NOTE: This is currently under development.
A collection of utilities related to CTC, with the goal of being fast and highly flexible.
- CTC Decode
- Greedy Decoder
- Beam Search Decoder
- Beam Search Decoder with KenLM
- Beam Search Decoder with user-defined LM
- Python bindings
ctclib
depends on kpu/kenlm.
You must install the following libraries as KenLM dependencies.
- Boost
- Eigen3
For example, if you are using Ubuntu (or some Debian based Linux), you can install them by running the following command:
apt install libboost-all-dev libeigen3-dev
Currently, ctclib
isn't available on crates.io, but you can use this as git dependencies.
[dependencies]
ctclib = { version = "*", git = "https://github.com/agatan/ctclib" }
ctclib
provides python interfaces, named pyctclib
.
Currently, pyctclib
isn't available on PyPI, but you can install this as git dependency.

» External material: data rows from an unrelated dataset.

r²SCAN with HSE06 band edges run on MgCN2 (space group P63/mmc), Mg vacancy, in the growth that favours it most (remark: further charges may be stable) finished: defect formation energy with EF halfway between the VBM and CBM = 3.43 eV
r2SCAN meta-GGA run on orthorhombic La₂Sc₂O₅ (space group Imma), (101) face, terminated by La₄O₃ over 2 O and, on the other side, terminated by 2 O over Sc₄O₃ finished: average surface formation energy = 1.10 J/m², mean direction-averaged surface stress (tensile positive) = 0.7 N/m
HSE06 hybrid DFT run on cubic Ru₂HfSi (space group Fm3̄m), (111) face, terminated by a half-occupied layer of Ru over Hf, from the bulk band edges finished: IP = 3.4 eV
r2SCAN meta-GGA run on orthorhombic Sc₅As₄Te (space group Immm), neutral V_Te, Te-rich finished: unrelaxed E_form = 3.36 eV, change in net magnetisation = 0.0 μB
HSE06 hybrid DFT run on tetragonal CrTaF₆ (space group I4/mmm), (112) face, terminated by a half-occupied layer of F over F, from the bulk band edges finished: IP = 4.7 eV
HSE06 hybrid DFT run on bixbyite Sc₂O₃, argon hopping between interstitial positions, q=0 finished: migration barrier in all three dimensions = 2.58 eV
r²SCAN with HSE06 band edges run on orthorhombic ZnSnP₁₄ (space group Pnma), Ge_P, site 8d at 0.02 0.58 0.85 (remark: further charges may be stable) finished: number of unpaired electrons in the 0 charge state = 1, number of unpaired electrons in the -1 charge state = 0.00
r2SCAN meta-GGA run on monoclinic CoFe₂Se₄ (space group C2/m), (201̄) face, terminated by Se over Se and Fe finished: vacuum work function = 5.1 eV
r²SCAN with HSE06 band edges run on orthorhombic Cu₈SiSe₆, Cu_Si (remark: further charges may be stable; By its imaginary polar vibration the perfect crystal would distort at 0 K, and these numbers are for the undistorted form) finished: emission bandwidth at 300 K for hole capture by a center of charge -2 = 0.21 eV
r2SCAN meta-GGA run on AgGe2As3 (space group Cc), (001) surface, ending in 3 As over AgGe2 finished: vacuum work function = 5.4 eV
DD-RSH-CAM run on orthorhombic Y₃AlO₆ (space group Cmc2₁), V_O, site 8b at 0.16 0.02 0.27 (remark: further charges may be stable) finished: transition level ε(−2/−1) measured from the VBM = 7.05 eV, transition level ε(−2/−1) measured down from the CBM = 0.46 eV
r²SCAN with HSE06 band edges run on monoclinic Ba₂Ti₄O₉F₂ (space group C2/m), N_O, site 4i at 0.35 0 0.44 finished: transition level ε(0/+1) measured from the VBM = 0.71 eV, donor ionization energy (0/+1) = 3.40 eV, acceptor ionization energy (−1/0) = 1.96 eV, transition level ε(−1/0) measured down from the CBM = 2.16 eV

Ensure that you have installed cargo
and libclang-dev
.
pip install 'git+https://github.com/agatan/ctclib.git#egg=pyctclib&subdirectory=bindings/python'
import pyctclib
decoder = pyctclib.BeamSearchDecoderWithKenLM(
pyctclib.BeamSearchDecoderOptions(
beam_size=100,
beam_size_token=1000,
beam_threshold=1,
lm_weight=0.5,
),
"/path/to/model.arpa",
["a", "b", "c", "_"],
)
decode.decode(log_probs)
# or you can use user-defined LM
# See pyctclib.LMProtocol